Optimal Fault-Tolerant Spanners in Euclidean and Doubling Metrics: Breaking the $Ω(\log n)$ Lightness Barrier
Hung Le, Shay Solomon, Cuong Than
TL;DR
The paper resolves long-standing open questions on fault-tolerant $(1+\epsilon)$-spanners in doubling metrics by breaking the $\Omega(\log n)$ lightness barrier. It introduces a light net-forest (LNF) and leverages surrogate sets on a net-tree framework to construct an $f$-FT $(1+\epsilon)$-spanner with optimal size $O(fn)$, degree $O_{\epsilon,d}(f)$, and lightness $O(\epsilon^{-O(d)} f^2)$, in time $O_{\epsilon,d}(n \log n + fn)$. The approach carefully augments a base light spanner with cross edges and surrogate-based bipartite connections, ensuring fault tolerance while maintaining low weight via a detailed edge decomposition and weight analysis. Beyond doubling metrics, the method yields improvements for Euclidean spaces and advances practical, scalable construction of robust geometric networks with provable guarantees.
Abstract
An essential requirement of spanners in many applications is to be fault-tolerant: a $(1+ε)$-spanner of a metric space is called (vertex) $f$-fault-tolerant ($f$-FT) if it remains a $(1+ε)$-spanner (for the non-faulty points) when up to $f$ faulty points are removed from the spanner. Fault-tolerant (FT) spanners for Euclidean and doubling metrics have been extensively studied since the 90s. For low-dimensional Euclidean metrics, Czumaj and Zhao in SoCG'03 [CZ03] showed that the optimal guarantees $O(f n)$, $O(f)$ and $O(f^2)$ on the size, degree and lightness of $f$-FT spanners can be achieved via a greedy algorithm, which naïvely runs in $O(n^3) \cdot 2^{O(f)}$ time. The question of whether the optimal bounds of [CZ03] can be achieved via a fast construction has remained elusive, with the lightness parameter being the bottleneck. Moreover, in the wider family of doubling metrics, it is not even clear whether there exists an $f$-FT spanner with lightness that depends solely on $f$ (even exponentially): all existing constructions have lightness $Ω(\log n)$ since they are built on the net-tree spanner, which is induced by a hierarchical net-tree of lightness $Ω(\log n)$. In this paper we settle in the affirmative these longstanding open questions.

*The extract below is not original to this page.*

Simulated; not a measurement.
{"material": "I4₁/amd Sn(110) on C2/c Li₃TaO₄(010)", "family": "metals on semiconductors and insulators", "design": {"substrate": "Li3TaO4", "film": "Sn", "fit": 1}, "method": "One abrupt interface between two stoichiometric slabs in vacuum, at 0 K, with the film strained to the substrate. Indices are on the axes of each space group's standard setting. Each crystal was relaxed beforehand in r²SCAN+rVV10 in VASP. The learned potential PET-MAD ranked its faces and endings, and with D3 chose the arrangement, and but for magnetic metals and some other magnets set the film's thinning and inner displacements and each slab's far face, which DFT holds as they are. r²SCAN+rVV10 in our DFT code (PAW, 480 eV, dipole correction) relaxed up to 6 Å on each side of the interface, and the same atoms of each slab alone, for up to three pairs of endings. The values are those of the pair with the highest work of separation less the cost of its two cuts, which is the potential's less what the bare slabs gain in DFT. Band edges are those of the unstrained bulk crystals in HSE06, plus any spin–orbit shift from r²SCAN in VASP, lined up by the atoms' potentials in each slab's middle, and followed to the interface along any field there.", "check_against_measurements": {"summary": "The barriers were compared with published measurements on 249 pairs, whatever face was measured and with a pair's two barriers related by its measured gap, and were 0.45 eV off for electrons and 0.53 for holes (root mean square), with the largest misses on wide gaps. Their differences between two substrates under one metal beat predicting none, though for electrons only narrowly without the gaps of over 5 eV, but those between two metals on one substrate didn't: they were 0.44 eV off against 0.38, though 70% of those measured at 0.2 eV or more had the right sign. The works were compared with those of 62 pairs, mostly from liquid drops on ceramics or glass and then raised by 28% (the median by which the solid metals' calculated surface energies exceed their liquids' measured surface tensions), and were 0.76 J/m² too high on average, most of all on nitrides, SiC and diamond, and their differences were worse than predicting none (1.04 against 0.54 J/m²). The dipole is unchecked. Where two metals' barriers were calculated to differ by 0.65 eV or more, the measured difference was typically a third of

Specifically, we design a construction of $f$-FT spanners that is optimal with respect to all the involved parameters (size, degree, lightness and running time): For any $n$-point doubling metric, any $ε> 0$, and any integer $1 \le f \le n-2$, our construction provides, within time $O(n \log n + f n)$, an $f$-FT $(1+ε)$-spanner with size $O(f n)$, degree $O(f)$ and lightness $O(f^2)$.